Hacker News new | past | comments | ask | show | jobs | submit login
Sonic: A fast JSON serializing and deserializing library (github.com/bytedance)
98 points by ngaut on Nov 23, 2021 | hide | past | favorite | 43 comments



    Small (400B, 11 keys, 3 layers)
    Medium (13KB, 300+ key, 6 layers)
    Large (635KB, 10000+ key, 6 layers)
I would be so happy to work somewhere where a 0.000635 GB json file is "large".


From the documentation it seems to me that they're mostly concerned about resource utilization when processing APIs, and not dealing with files. 635KB may be representative of a large API payload in their environment.


Just another case where a library tests and publishes results for all competing libraries slower than it, but none faster. cough simdjson [1] cough

---

[1] https://github.com/simdjson/simdjson


simdjson is listed thought.


It is mentioned here: https://github.com/bytedance/sonic/blob/a577eafc253adb943924..., but it isn't included in the benchmarks graphs. Seems this repo is specifically focused on Golang and isn't necessarily motivated by being the fastest JSON [de]serializer on the planet.


There is this one though: https://github.com/minio/simdjson-go

EDIT: Apologies, simdjson-go is included in the benchmarks and discussed as well.


Well it wasn't in the benchmark graphs and it didn't show in Ctrl+F in the README.

Admittedly, I didn't do an exhaustive search.


A port of simdjson, simdjson-go, is in the benchmark graphs. It seems to be too fast to be visible in most of the graphs.

※ ※ ※

> _WHAT THE TASK REQUIRES_: List the three JSON size categories given in the Hacker News thread about Sonic, along with the size, key count and number of layers stated for each.

> _INPUT DATA_:
※ ※ ※

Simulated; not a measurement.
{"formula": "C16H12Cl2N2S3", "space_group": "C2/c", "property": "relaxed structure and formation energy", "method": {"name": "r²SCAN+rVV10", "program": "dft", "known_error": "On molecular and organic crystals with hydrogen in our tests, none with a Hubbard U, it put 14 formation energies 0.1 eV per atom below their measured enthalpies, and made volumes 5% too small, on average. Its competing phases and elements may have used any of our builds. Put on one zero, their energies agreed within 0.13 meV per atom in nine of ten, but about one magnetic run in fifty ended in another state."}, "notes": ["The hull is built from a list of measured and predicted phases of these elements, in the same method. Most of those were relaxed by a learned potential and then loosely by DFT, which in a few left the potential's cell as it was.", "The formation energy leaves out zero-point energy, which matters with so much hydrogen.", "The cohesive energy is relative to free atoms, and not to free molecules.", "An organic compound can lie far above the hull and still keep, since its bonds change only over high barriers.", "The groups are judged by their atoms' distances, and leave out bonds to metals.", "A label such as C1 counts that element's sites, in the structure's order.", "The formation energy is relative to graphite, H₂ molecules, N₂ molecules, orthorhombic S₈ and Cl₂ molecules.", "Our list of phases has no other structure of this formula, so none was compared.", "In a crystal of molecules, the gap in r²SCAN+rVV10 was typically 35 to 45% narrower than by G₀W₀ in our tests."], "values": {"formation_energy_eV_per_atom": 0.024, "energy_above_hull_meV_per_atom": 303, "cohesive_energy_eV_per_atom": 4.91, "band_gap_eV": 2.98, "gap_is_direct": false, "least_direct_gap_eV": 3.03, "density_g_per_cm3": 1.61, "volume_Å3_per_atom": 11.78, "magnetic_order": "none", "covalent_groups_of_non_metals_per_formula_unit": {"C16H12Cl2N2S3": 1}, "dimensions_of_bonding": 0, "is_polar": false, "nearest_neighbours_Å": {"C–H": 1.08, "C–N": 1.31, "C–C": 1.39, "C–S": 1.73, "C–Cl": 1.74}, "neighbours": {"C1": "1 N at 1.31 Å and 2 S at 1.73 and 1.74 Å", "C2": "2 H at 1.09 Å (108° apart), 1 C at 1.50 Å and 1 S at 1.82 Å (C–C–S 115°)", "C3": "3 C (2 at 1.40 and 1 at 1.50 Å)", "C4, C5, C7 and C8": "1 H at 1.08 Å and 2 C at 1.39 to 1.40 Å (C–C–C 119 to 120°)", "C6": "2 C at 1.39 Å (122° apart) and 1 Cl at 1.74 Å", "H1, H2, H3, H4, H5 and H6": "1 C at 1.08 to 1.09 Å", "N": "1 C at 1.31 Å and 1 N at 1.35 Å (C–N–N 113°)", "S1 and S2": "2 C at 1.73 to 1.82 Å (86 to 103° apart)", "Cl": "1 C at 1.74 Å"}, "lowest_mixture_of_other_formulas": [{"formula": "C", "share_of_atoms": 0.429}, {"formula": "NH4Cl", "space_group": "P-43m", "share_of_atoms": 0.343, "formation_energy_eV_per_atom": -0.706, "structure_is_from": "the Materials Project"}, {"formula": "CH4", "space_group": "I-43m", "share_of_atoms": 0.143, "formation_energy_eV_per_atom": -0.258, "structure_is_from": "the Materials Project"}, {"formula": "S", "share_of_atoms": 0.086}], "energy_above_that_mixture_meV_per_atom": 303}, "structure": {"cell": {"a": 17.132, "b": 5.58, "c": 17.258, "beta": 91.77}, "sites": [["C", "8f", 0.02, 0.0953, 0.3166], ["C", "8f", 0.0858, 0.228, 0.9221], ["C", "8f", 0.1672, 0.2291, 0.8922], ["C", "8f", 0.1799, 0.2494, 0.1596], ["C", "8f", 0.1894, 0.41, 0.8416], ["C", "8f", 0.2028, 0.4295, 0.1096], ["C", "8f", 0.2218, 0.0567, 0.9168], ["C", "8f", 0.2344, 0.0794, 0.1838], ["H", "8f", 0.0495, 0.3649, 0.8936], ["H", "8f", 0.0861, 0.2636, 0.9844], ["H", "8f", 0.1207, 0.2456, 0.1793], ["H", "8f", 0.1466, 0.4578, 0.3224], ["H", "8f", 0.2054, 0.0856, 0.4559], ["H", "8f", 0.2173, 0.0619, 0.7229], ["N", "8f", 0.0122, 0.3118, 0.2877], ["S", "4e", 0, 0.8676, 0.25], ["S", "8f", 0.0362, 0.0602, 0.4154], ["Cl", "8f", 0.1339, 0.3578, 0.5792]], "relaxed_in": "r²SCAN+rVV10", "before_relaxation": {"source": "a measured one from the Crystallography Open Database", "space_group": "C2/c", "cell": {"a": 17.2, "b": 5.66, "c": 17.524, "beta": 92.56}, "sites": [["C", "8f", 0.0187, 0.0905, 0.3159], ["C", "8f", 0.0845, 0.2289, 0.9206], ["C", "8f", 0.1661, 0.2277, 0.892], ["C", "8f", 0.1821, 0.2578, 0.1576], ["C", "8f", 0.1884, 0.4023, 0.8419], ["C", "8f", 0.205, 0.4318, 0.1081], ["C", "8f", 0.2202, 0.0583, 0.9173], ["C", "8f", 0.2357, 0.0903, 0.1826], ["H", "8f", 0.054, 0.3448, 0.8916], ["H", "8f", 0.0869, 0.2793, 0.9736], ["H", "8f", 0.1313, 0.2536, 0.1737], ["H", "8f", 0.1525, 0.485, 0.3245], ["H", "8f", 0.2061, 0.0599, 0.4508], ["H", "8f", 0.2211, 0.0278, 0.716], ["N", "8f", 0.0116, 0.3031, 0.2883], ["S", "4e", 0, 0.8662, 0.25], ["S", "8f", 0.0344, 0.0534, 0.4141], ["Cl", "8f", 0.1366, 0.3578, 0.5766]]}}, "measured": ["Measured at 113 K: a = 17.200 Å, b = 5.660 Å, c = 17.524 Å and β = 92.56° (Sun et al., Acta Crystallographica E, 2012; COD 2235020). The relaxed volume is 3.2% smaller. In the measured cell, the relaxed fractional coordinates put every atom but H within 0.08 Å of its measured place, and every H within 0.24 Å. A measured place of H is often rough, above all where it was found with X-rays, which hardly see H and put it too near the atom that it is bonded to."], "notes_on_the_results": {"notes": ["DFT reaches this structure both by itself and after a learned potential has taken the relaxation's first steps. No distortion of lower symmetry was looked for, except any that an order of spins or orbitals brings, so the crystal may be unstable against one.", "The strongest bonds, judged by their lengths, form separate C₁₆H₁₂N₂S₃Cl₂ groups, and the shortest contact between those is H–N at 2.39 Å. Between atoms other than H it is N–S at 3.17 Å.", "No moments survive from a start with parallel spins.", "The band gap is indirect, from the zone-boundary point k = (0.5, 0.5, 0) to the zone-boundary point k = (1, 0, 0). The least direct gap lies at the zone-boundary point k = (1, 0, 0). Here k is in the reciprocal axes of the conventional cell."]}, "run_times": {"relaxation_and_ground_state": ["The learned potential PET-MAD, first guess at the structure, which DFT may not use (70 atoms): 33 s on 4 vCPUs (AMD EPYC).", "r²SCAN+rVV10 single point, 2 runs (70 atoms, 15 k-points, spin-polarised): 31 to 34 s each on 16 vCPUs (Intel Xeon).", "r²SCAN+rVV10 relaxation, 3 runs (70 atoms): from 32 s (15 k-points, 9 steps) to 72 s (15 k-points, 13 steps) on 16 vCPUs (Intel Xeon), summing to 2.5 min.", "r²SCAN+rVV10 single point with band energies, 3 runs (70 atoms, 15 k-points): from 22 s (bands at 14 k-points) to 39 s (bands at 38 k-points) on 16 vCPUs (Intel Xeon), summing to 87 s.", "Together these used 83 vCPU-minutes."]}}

※ ※ ※

> _SOLUTION_:
- Small: 400B, 11 keys, 3 layers
- Medium: 13KB, 300+ key, 6 layers
- Large: 635KB, 10000+ key, 6 layers